You're welcome to kick in. :)
I'm not techy - so why hasn't it been possible to have a non-corrupt dump in a long time (that includes history?). A professor of mine asked if the problem could be man(person)-power and if it would be interesting/useful to have the university help with a programmer to help the dump happen.
In my opinion, it would be a lot easier to generate a full dump if it was split into multiple XML files for each wiki. Then the job could be checkpointed on the file level.
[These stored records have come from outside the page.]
Calculated properties

silicon (110), monolayer hydrogen-terminated (one H per top Si atom), after 9.6 H per nm² are replaced by bromine, periodic surface cell, 1.25 nm² in area by r2SCAN+rVV10 (remark: a rebuilt layer, which a real surface needn't reach; from a provisional projection) -> mean ICOHP of the intact back bonds to Si before the modification (surface Si bonded to 1 Br of the added atoms) -5.56 eV, mean ICOHP of the intact back bonds to Si after the modification (surface Si bonded to 1 Br of the added atoms) -5.48 eV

Computed values

* As2Ga4PSb [Cm]: MACE-MPA-0 (machine-learned potential) energy of formation -0.3 eV per atom
* Bi8PdPt3 [R-3]: PET-OMat-S (machine-learned potential) energy of formation -0.2 eV per atom
* Sr2CaMgC4O12 [Pm]: r2SCAN energy of formation -2.4 eV per atom
* MoW3Ge4Si4 [I4mm]: PBE (remark: doubtful: it includes the strain energy of another functional's geometry) energy of formation -0.1 eV per atom
* 4H-CdI2, two-dimensional crystal, 1-layer slab: SevenNet-0+D3(BJ) (machine-learned potential) energy of formation -0.8 eV per atom
* NbP2Ta [Imm2]: AM05 (remark: doubtful: it includes the strain energy of another functional's geometry) energy of formation -1.1 eV per atom
* CoNiSi3V [R3m]: PBEsol energy of formation -0.5 eV per atom
* orthorhombic LaO4Ta: SevenNet-0 (machine-learned potential) energy of formation -3.3 eV per atom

Simulation summary

| compound | space group | system | method | result | experimental value |
|---|---|---|---|---|---|
| Rh8Sn(001) slab | #139 | 7.7 Å thick film | DFT (PBEsol) | surface energy σ 2.46 J m-2 | - |
| Y4CoPd | #15 | - | SevenNet-l3i5 (machine-learned potential) | frequency of the lowest Γ-point optical mode (negative values denote imaginary frequencies) 26.19 cm^-1 | - |
| Ta3W5C3N5 | Pm | neutral N vacancy (site 3 of 5), 32-atom cell, from the pure elements | r²SCAN+SOC | defect formation energy 1.79 eV | - |
| LaSbO2Te | #107 | - | DFT (r2SCAN) | theoretical band gap 1.03 eV | - |
| RbAg3Te2 | #12 | - | DFT (PBEsol) | unit-cell edge length a 17.22 Å; unit cell dimension b 4.517 Å; c-axis lattice parameter 9.168 Å; ρ 6.709 g/cc; mean nearest-neighbour distance 2.901 Å; angle between the a and c axes of the conventional cell 112.7 deg | a = 17.546, b = 4.617, c = 9.165 Å (single crystal, single-crystal X-ray diffraction, on the paper's own axes) |
| BaGdO3 | #167 | - | MACE-MPA-0 (machine-learned potential) | frequency of the lowest Γ-point optical mode (negative values denote imaginary frequencies) -25.73 cm^-1 | - |
| LiSnS2(11-20) slab | #166 | 9.4 Å thick film | DFT (r2SCAN) | mean nearest-neighbour distance 2.515 Å; distance between the top and bottom atomic planes of the slab 7.789 Å; shortest interatomic distance 2.430 Å | - |
| Zr2AlN(11-20) slab | #166 | 4.8 Å thick film | optB88-vdW | WF 3.13 eV | - |
| Zr2AuB2 | Cmmm | (110) surface, 9.1 Å film | DFT (r2SCAN) | theoretical band gap 0.00 eV | - |
| Mg2PdAu8 | C2/m | (001) surface, 6.2 Å film | r²SCAN+rVV10 | electronic density of states near the Fermi level (within about 0.2 eV) 0.338 states/eV per atom | - |
| CoPt4Ni(110) slab | #123 | 3.8 Å thick film | PBEsol+DMFT | largest long-lived d-shell local moment in the paramagnetic state 1.780 Bohr magnetons; maximum instantaneous local moment of a d shell 1.974 Bohr magnetons; QP mass enhancement 3.148 | - |
| BaSr2S3 | #164 | - | DFT (r2SCAN) | unit-cell edge length a 4.359 Å; c-axis lattice parameter 10.71 Å | - |
| Hf2Zr5TaN8 | #1 | nitrogen-site carbon (C_N) (site 8 of 8), 1 out of 16 | BEEF-vdW | electronic density of states near the Fermi level (within about 0.4 eV) 0.278 states/eV per atom | - |
| Ca3N | #193 | neutral hydrogen interstitial (H_i), periodic cell with 24 atoms | DFT-LDA | electronic density of states near the Fermi level (within about 0.4 eV) 0.522 states/eV per atom | - |
| anatase TiO2 | I41/amd | (110) surface, 4.0 Å film | DFT-LDA | CBM depth below vacuum 4.42 eV | TiO2 (anatase, I41/amd): electron affinity = 4.2 eV |
| FeAl | Pm-3m | Ir substituting for Fe, 1 in 16 | DFT (PBEsol) | electronic density of states near the Fermi level (within about 0.4 eV) 1.086 states/eV per atom; degree of spin polarisation around E_F -56.01 %; total spin moment per cell 9.745 Bohr magnetons; highest spin magnetic moment among all atomic sites 0.881 Bohr magnetons | - |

Computed values

When Ba3CaGeN4 (space group P212121) is calculated with PET-MAD, harmonic, on a structure that the potential relaxed and DFT didn't, the frequency of the softest zone-centre optic mode with a machine-learning interatomic potential (negative when imaginary) is 39 cm⁻¹, the ω_max(Γ) (MLIP, no LO-TO splitting) is 614 cm⁻¹, the minimum phonon frequency over cell-doubling q-points with a machine-learned interatomic potential (negative values denote imaginary frequencies) is 27 cm⁻¹, the imaginary soft-mode frequency from an ML potential (most negative value, 0 if none) is 0 cm⁻¹, the highest phonon wavenumber calculated with a machine-learning force field is 614 cm⁻¹ and the mean phonon frequency ⟨ω⟩ (MLIP) is 262 cm⁻¹.
We ran a learned potential, harmonic, on a structure that the potential relaxed and DFT didn't on Bi2O3 (space group P212121) and found that its frequency of the softest zone-centre optic mode with a machine-learning interatomic potential (negative when imaginary) is 32 cm⁻¹, its ω_max(Γ) (MLIP, no LO-TO splitting) is 652 cm⁻¹, its minimum phonon frequency over cell-doubling q-points with a machine-learned interatomic potential (negative values denote imaginary frequencies) is 10 cm⁻¹, its highest phonon wavenumber calculated with a machine-learning force field is 696 cm⁻¹, its mean phonon frequency ⟨ω⟩ (MLIP) is 258 cm⁻¹ and its MLIP ratio of the top to the bottom of the first phonon gap (1 if gapless) is 1.1.
When InYBa3Sb4 (space group Pnma) is calculated with PET-MAD, harmonic, on a structure that the potential relaxed and DFT didn't, the frequency of the softest zone-centre optic mode with a machine-learning interatomic potential (negative when imaginary) is 25 cm⁻¹, the ω_max(Γ) (MLIP, no LO-TO splitting) is 183 cm⁻¹, the minimum phonon frequency over cell-doubling q-points with a machine-learned interatomic potential (negative values denote imaginary frequencies) is 14 cm⁻¹, the imaginary soft-mode frequency from an ML potential (most negative value, 0 if none) is 0 cm⁻¹, the highest phonon wavenumber calculated with a machine-learning force field is 183 cm⁻¹ and the mean phonon frequency ⟨ω⟩ (MLIP) is 94 cm⁻¹.
We ran PET-OMat, harmonic, on a structure that the potential relaxed and DFT didn't on RuAuF7 (space group P2_1/c) and found that its frequency of the softest zone-centre optic mode with a machine-learning interatomic potential (negative when imaginary) is 13 cm⁻¹, its ω_max(Γ) (MLIP, no LO-TO splitting) is 678 cm⁻¹, its minimum phonon frequency over cell-doubling q-points with a machine-learned interatomic potential (negative values denote imaginary frequencies) is 8 cm⁻¹ and its highest phonon wavenumber calculated with a machine-learning force field is 678 cm⁻¹.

Computed values

harmonic transition-state theory on r2SCAN+rVV10//rev-vdW-DF2 gives the bond scission of adsorbed COOH that gives COH* and O* on ruthenium (10-11) (remark: the same calculation in rev-vdW-DF2 missed its lab check on barriers) a log10 kf(200 °C) in s⁻¹ of 5.6, a log10 kf(300 °C) in s⁻¹ of 6.9, a log10 kf(400 °C) in s⁻¹ of 7.9 and a log10 of the backward rate constant in site⁻¹ s⁻¹ at 300 °C and unit coverages of -3.2.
Calculations on CH adsorbed on O-precovered Ru(0001) with 11.8 O atoms per nm² (simulation cell of 1.02 nm² in the surface plane) with rev-vdW-DF2 yield a shortest C-Ru distance (adsorbate C, surface Ru) of 1.99 Å and an internal C-H bond length of the adsorbate of 1.10 Å.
Calculated properties

At the DFT (PBEsol) level, Pt3Ni2Cd (P4/mmm, #123) shows a bulk elastic modulus of 219 GPa.

At the DFT (PBEsol) level, IrGa (Pnma) shows a bulk elastic modulus of 216 GPa.

According to GAM, ordered Hf0.25Zr0.75O2 (P2/m, #10) has a bulk elastic modulus of 191 GPa.

At the SevenNet-l3i5 (machine-learned potential) level, Pb2ZnS3 (C2/m, #12) shows a bulk elastic modulus of 34 GPa.

At the DFT (PBEsol) level, Y2Co2Te (P-6m2, #187) shows a bulk elastic modulus of 95 GPa.

At the DFT (PBEsol) level, K4InI5 (I4/m) shows a bulk elastic modulus of 13 GPa.

At the DFT (PBEsol) level, Ta2WCN2 (Amm2, #38) shows a bulk elastic modulus of 376 GPa.

According to DFT (PBEsol), TlMgRhI6 (P312, #149) has a bulk elastic modulus of 18 GPa.

According to SOGGA, Ag2CdSiSe3Te (Cm, #8) has a bulk elastic modulus of 50 GPa.

At the DFT (PBEsol) level, CaZrIr (P4/nmm, #129) shows a bulk elastic modulus of 75 GPa.

According to DFT (PBEsol), ordered Hg0.4Zn0.6S0.2Te0.8 (R3m, #160) has a bulk elastic modulus of 48 GPa.

According to DFT (PBEsol), LaAg3In2 (Cmmm, #65) has a bulk elastic modulus of 83 GPa.

According to DFT (PBEsol), TiCu2Al (P6_3/mmc, #194) has a bulk elastic modulus of 144 GPa.

At the MACE-MPA-0 (machine-learned potential) level, HfTi3P2 (I4mm) shows a bulk elastic modulus of 149 GPa.

According to DFT (PBEsol), TiOs2Ge (Fm-3m, #225) has a bulk elastic modulus of 278 GPa.

At the HSE06 hybrid DFT level, V2NbFe (Fm-3m, #225) shows a bulk elastic modulus of 216 GPa.

At the HSE06 hybrid DFT level, LaIr2Ga2 (I4/mmm) shows a bulk elastic modulus of 126 GPa.

According to PBE0, Fr2PIBr4 (I4mm, #107) has a bulk elastic modulus of 8 GPa.

According to HSE06 hybrid DFT, InSnBi (F-43m, #216) has a bulk elastic modulus of 37 GPa.

At the SevenNet-l3i5 (machine-learned potential) level, BaMoBiO6 (P312, #149) shows a bulk elastic modulus of 66 GPa.

At the DFT (PBEsol) level, GdCuMnGe2 (I-4m2, #119) shows a bulk elastic modulus of 106 GPa.

According to DFT (PBEsol), Pd5Ni (P4/mmm) has a bulk elastic modulus of 204 GPa.

At the PET-OMAD-S (machine-learned potential) level, Ca3BiBrCl2 (P4/mmm, #123) shows a bulk elastic modulus of 33 GPa.

At the DFT (PBEsol) level, Ca2BN2H (R-3m, #166) shows a bulk elastic modulus of 50 GPa.

At the DFT (PBEsol) level, LaYCu2 (P4/mmm, #123) shows a bulk elastic modulus of 68 GPa.

According to DFT (PBEsol), Ti2Nb4N3 (Cm, #8) has a bulk elastic modulus of 257 GPa.

At the PET-OMAD-S (machine-learned potential) level, HfVB2 (Amm2, #38) shows a bulk elastic modulus of 208 GPa.

According to AM05, KMg4Sb3 (P4/mmm, #123) has a bulk elastic modulus of 23 GPa.

According to PET-OMat-S (machine-learned potential), CoIn2 (I4/mcm, #140) has a bulk elastic modulus of 70 GPa.

At the DFT (PBEsol) level, AgIn3As2Se2 (P-4m2) shows a bulk elastic modulus of 55 GPa.

At the DFT (PBEsol) level, SrTlClBr2 (P2_1/m, #11) shows a bulk elastic modulus of 18 GPa.

At the PET-MAD-S 1.6 (machine-learned potential) level, Sc4AsP2Bi (P2/m, #10) shows a bulk elastic modulus of 83 GPa.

Simulation summary

According to rev-vdW-DF2, the neutral C vacancy (next to 3 Hf and 3 Ta) in Hf₅Ta₂C₇ (P1̄) (28-atom host supercell) has a density of states within about 0.4 eV of the Fermi level of 0.219 states/eV per atom.
At the DFT-LDA level, the (101) surface plane of Tl₂SeI₄ (I4/mmm) (film 5.9 angstroms in thickness) shows an ionization potential of 5.5 eV.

Computed values

Within DFT (LDA), the (001) facet of rocksalt MnO (Fm-3m, #225) (film 11.1 angstroms in thickness) (remark: not the ground state) is found to have a magnetic moment of 2.44 μ_B/atom.

Within DFT-PBE, Cs2AgInCl6 double perovskite (Fm-3m, #225) (remark: doubtful: it includes the strain energy of another functional's geometry) is found to have a formation energy from the elements of -1.41 eV per atom.

A sheet of WSSe was studied in DFT-PBE (remark: doubtful), where its E_vac − E_CBM equals 3.81 eV.

Within DFT-PBE, a sheet of SnGeH (with Cl for the outermost H) is found to have a mean nearest-neighbour (NN) spacing of 2.409 Å, a thickness between the outermost atoms of 11.25 Å and a first-neighbor distance from a substitutional site to the film's host atoms of 2.189 Å.

InGaN2 (R3m) was studied in PET-MAD-S 1.6 (machine-learned potential), where its cell volume per atom equals 13.5 A^3/atom.

C15 CaNi2 (Fd-3m) was studied in RPBE, where its N(E) within ~0.4 eV of EF equals 0.793 states/eV per atom.

Within PBE+rVV10L, C1 N1 Nb1 Ta1 (P3m1, #156) (ε_biaxial = -0.5%, strain plane (0001)) is found to have a N(E) within ~0.4 eV of EF of 0.386 states/eV per atom.

Within PET-OMat-S (machine-learned potential), a vanadium-on-Hf substitution in Hf1 N3 Ti1 Zr1 (P3m1, #156) (substituted fraction x = 1/4) is found to have a substitution energy of 1.73 eV.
Calculated properties

r2SCAN run on CuLa2Sn4 (Amm2) finished: ΔHf = -0.7 eV/atom
r2SCAN run on AuNi4Zr (F-43m) finished: ΔHf = -0.4 eV/atom
r2SCAN run on AgAl2 (P4/nmm) finished: ΔHf = 0.0 eV/atom
r²SCAN+rVV10 run on BrI3Na4 (P2/c) finished: ΔHf = -1.5 eV/atom
r2SCAN run on CoNbSi (Pnma) finished: ΔHf = -0.7 eV/atom
r²SCAN+U+rVV10 run on Br4KMnTl (P21/m) finished: ΔHf = -1.4 eV/atom
r²SCAN+rVV10 run on ClCsEuI2 (P4/mbm) finished: ΔHf = -2.1 eV/atom
r2SCAN run on SrZn3Sn3 (R-3m) finished: ΔHf = -0.2 eV/atom
r²SCAN+U+rVV10 run on Br5In3Mn (I4/mcm) finished: ΔHf = -0.9 eV/atom
r²SCAN+rVV10 run on C6H14ClNO5 (P21) finished: ΔHf = -0.6 eV/atom
r2SCAN run on EuN4Sr (C2) finished: ΔHf = -0.7 eV/atom
r2SCAN run on Al3GaIr4 (P4/mmm) finished: ΔHf = -0.9 eV/atom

DFT results

[DFT (r2SCAN)] Ti20Se19 (P1): states at the Fermi level = 0.30 per eV per atom
[DFT (r2SCAN)] SrPtAu (Imma): states at the Fermi level = 0.24 per eV per atom
[DFT (r2SCAN)] RuRh5B4 (C2/m): states at the Fermi level = 0.57 per eV per atom
[r2SCAN+rVV10] Na3CrV2Te6 (C2/m): states at the Fermi level = 0.31 per eV per atom
[DFT (r2SCAN)] Ag2AuAl (I4/mmm): states at the Fermi level = 0.25 per eV per atom
[DFT (r2SCAN)] LaAgAl2Si (Imm2): states at the Fermi level = 0.27 per eV per atom
[DFT (r2SCAN)] SrZn2InGe (I4mm): states at the Fermi level = 0.22 per eV per atom
[DFT (r2SCAN)] NiPd5Se8 (F-43m): states at the Fermi level = 0.53 per eV per atom
[r2SCAN+rVV10] Ru2Te3Se (Pm): states at the Fermi level = 0.24 per eV per atom
[DFT (r2SCAN)] CoIn2 (P4/mmm): states at the Fermi level = 0.83 per eV per atom
[DFT (r2SCAN)] Mg8In3Bi2 (Cmmm): states at the Fermi level = 0.32 per eV per atom
[DFT (r2SCAN)] Zr5Al3N (P63/mcm): states at the Fermi level = 0.62 per eV per atom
V<sub>2</sub>CrCo (P4/mmm), neutral Vac<sub>Cr</sub>, 32-site supercell, all Δμ = 0 relative to the elemental phases by r²SCAN (remark: doubtful) -> ΔE<sub>f</sub> 2.21 eV
M'-YTaO4 (P2/c), Ca substituting for Y, 1 in 4 by AM05 (remark: doubtful: the moment doesn't fit the electron count, so bands are partly filled on this k-mesh) -> M<sub>tot</sub> per cell 0.720 μ_B, largest local spin magnetic moment μ<sub>spin</sub> 0.050 μ_B
Y<sub>3</sub>PS<sub>2</sub> (P-3m1) by r²SCAN -> density of states N(E) averaged over approximately E<sub>F</sub> ± 0.4 eV 0.351 states/eV per atom
InGeS<sub>3</sub>, Zn<sub>In</sub> in a sheet, 1-in-8 replacement by r²SCAN -> M<sub>tot</sub> per cell 1 μ_B, largest local spin magnetic moment μ<sub>spin</sub> 0.043 μ_B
First-principles data

Nb2TaMo3W3 in Cm, monoclinic | PET-OMat-S (machine-learned potential) | compression modulus: 242 GPa
LaYCu2Si2 in P-3m1, trigonal | PET-OMat-S (machine-learned potential) | compression modulus: 87 GPa
Y6ZnSe5 in C2/m | GGA-PBEsol | compression modulus: 78 GPa
ordered Ba2HgAs0.5P1.5 in Cm, monoclinic | MACE-MPA-0 (machine-learned potential) | compression modulus: 37 GPa
Ca3Zn4 in Immm, orthorhombic | GGA-PBEsol | compression modulus: 37 GPa
Nb4GaC3 in P63/mmc, hexagonal | HSE06 hybrid DFT | compression modulus: 241 GPa
Li2CaBr4 in C2/m, monoclinic | GGA-PBEsol | compression modulus: 12 GPa
Cr2Pd3Pt5 in Pm, monoclinic | r2SCAN meta-GGA (remark: not the ground state) | compression modulus: 208 GPa
Zn3Al in P4/mmm, tetragonal | GGA-PBEsol | compression modulus: 87 GPa
ordered Rb0.5Na0.5MgP in P4mm, tetragonal | Hartree-Fock | compression modulus: 23 GPa
HfZrN2O in I4mm, tetragonal | MACE-MPA-0 (machine-learned potential) | compression modulus: 128 GPa
BaGa4Al3 in P4/mmm, tetragonal | HSE06 hybrid DFT | compression modulus: 56 GPa
FeNb2S6 in Cm, monoclinic | rVV10 | compression modulus: 51 GPa
Pd3PtCu2Al2 in Fmm2, orthorhombic | HSE06 hybrid DFT | compression modulus: 171 GPa
Ca4Ag2ZnGa in R-3m, rhombohedral | GGA-PBEsol | compression modulus: 42 GPa
Co3RuNi4Si4 in Pm | GGA-PBEsol | compression modulus: 228 GPa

Calculated properties

formula & system & functional & remark & trap energy E$_{T}$ − E$_{V}$ for the +1/0 transition, with E$_{V}$ of 4H-SiC [eV] \\
\hline
C dangling bond (backed by three Si, a C adatom over a second-layer C) near the interface of SiO2 on the polar faces of 4H-SiC (model 2) & depth 0.4 Å from interface 1 into amorphous SiO$_{2}$, 4H-SiC Si face (0001) & HSE06 & one site in one model; this method missed its lab check & 2.53 \\
an O vacancy near the interface of Al2O3 on 4H-SiC(0001) & 2.2 Å into the amorphous Al2O3 from interface 2, the C face, (000-1), of 4H-SiC against Al2O3, at a site bonded to 3 Al & r2SCAN & one site in one model; a metastable level in HSE06; includes a wider rearrangement of the stack; the same calculation in HSE06 missed its lab check & 1.37 \\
{"compound": "Rh3In5AlTe", "space_group": "Fmm2", "method": "PBEsol", "D_calc [g/cc]": 8.71, "E_compound − E_competing phases [meV/atom]": 76, "Fermi-level density of states [per eV per atom]": 0.28}
{"compound": "sulvanite-type Cu3TaSe4", "space_group": "P-43m", "method": "r²SCAN+rVV10", "D_calc [g/cc]": 6.45, "cohesive energy [eV per atom]": 4.51}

Computed values

| crystal | symmetry | functional | remark | result |
|---|---|---|---|---|
| Bi3MgZn2O8 | P-1 | r2SCAN meta-GGA | the magnetic order is undecided | max. atomic moment 0.09 Bohr magnetons; μ_0M_s 0.03 T; magnitude of the spin polarisation P at the Fermi energy 21 % |
| Li2NbVS4 | Pmma | r2SCAN+rVV10 | - | max. atomic moment 1.13 Bohr magnetons; μ_0M_s 0.00 T; energy by which FM order is favored over the best competing order -67 meV per magnetic atom |
| iron(III) niobate (FeNbO4) | Pbcn | r2SCAN+U | - | max. atomic moment 4.01 Bohr magnetons; energy by which FM order is favored over the best competing order -76 meV per magnetic atom |
| GdTaO3 | P21 | r2SCAN meta-GGA | - | max. atomic moment 6.84 Bohr magnetons; μ_0M_s 0.00 T; energy by which FM order is favored over the best competing order -4 meV per magnetic atom |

r2SCAN+rVV10 predicts that Bi2RuO7 in C2/c, #15 has a computed least direct gap of 0.25 eV.
hybrid DFT (HSE06) gives BaGeIrO6 in P-31c, #163 a computed least direct gap of 1.76 eV.
hybrid DFT (HSE06) gives FeV3S4Cl4 in Cc a computed least direct gap of 1.71 eV.
DFT (r2SCAN) predicts that YInW2N6 in I4_1/a, #88 has a computed least direct gap of 1.12 eV.
hybrid DFT (HSE06) predicts that MgPdW2O8 in P42/mmc has a computed least direct gap of 3.81 eV and a computed band gap with spin-orbit coupling of 3.77 eV.
hybrid DFT (HSE06) predicts that KMo3Si2O9 in Ama2, #40 has a computed least direct gap of 2.31 eV.
hybrid DFT (HSE06) predicts that K2CrSe3 in C2/c, #15 has a computed least direct gap of 0.46 eV.
hybrid DFT (HSE06) predicts that Ag3BiCl7 in Cm has a computed least direct gap of 0.65 eV.
DFT (r2SCAN) gives Sr2AuGaS4 in C2/m, #12 (NSP calculation) a computed least direct gap of 2.97 eV.
DFT (r2SCAN) gives Zn3ScN3 in Pnma, #62 a computed least direct gap of 1.52 eV.
hybrid DFT (HSE06) predicts that NiIn2Te4 in R-3m has a computed least direct gap of 1.26 eV.
hybrid DFT (HSE06) predicts that Cs2Rb2HgS2 in R-3m, #166 has a computed least direct gap of 2.99 eV and a computed band gap with spin-orbit coupling of 2.88 eV.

Calculated properties

lanthanum iron oxide in Imma was studied in r2SCAN meta-GGA, where its magnetic moment equals 0.98 μB per atom. In the lab, LaFeO3 (orthorhombic perovskite, Pnma) shows a saturation moment per atom of 0.0088 μB (single crystal, in a saturating field, weak ferromagnetic moment of canted antiferromagnet, bulk).

CrNiF6 in R-3 (ε_biax = -1% in the (0001) plane) was studied in GAM, where its magnetic moment equals 0.00 μB per atom.

RuCoPtPd in Pmmm was studied in PBEsol+SOC, where its magnetic moment equals 0.61 μB per atom.

FeCoMn4 in P2_1/m was studied in r2SCAN meta-GGA (remark: doubtful), where its magnetic moment equals 1.78 μB per atom.

Within N12, Co2Au6Ni in Fmmm is found to have a magnetic moment of 0.41 μB per atom.

HfFe5B2 in Immm was studied in DFT (PBEsol), where its magnetic moment equals 1.11 μB per atom.

Within PBEsol+SOC, Sc2MnIr2NiAl2 in P-4m2 is found to have a magnetic moment of 0.20 μB per atom.

Within LDA (VWN), UPdBi2 in P4/nmm is found to have a magnetic moment of 0.00 μB per atom.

Checkpoint/resume is quite difficult with the current single-file architecture.
I did a proposal on that line last month http://thread.gmane.org/gmane.science.linguistics.wikipedia.technical/34547 You're also welcomed to comment it ;) Although the main point seems to be if the files compression is good enough... The compression acceptable level varying due to things like WMF disk space available for dumps and the needing to have a better dump system.
Anthony wrote:
So if the files are ordered by title then by revision time there should be a whole lot of chunks which don't need to be uncompressed/recompressed every dump, and from what I've read compression is the current bottleneck.
The backup is based on having it sorted by id. Moreover, even changing that (ie. rewriting most of the code), you'd need to insert in the middle whenever a page gets a new revision.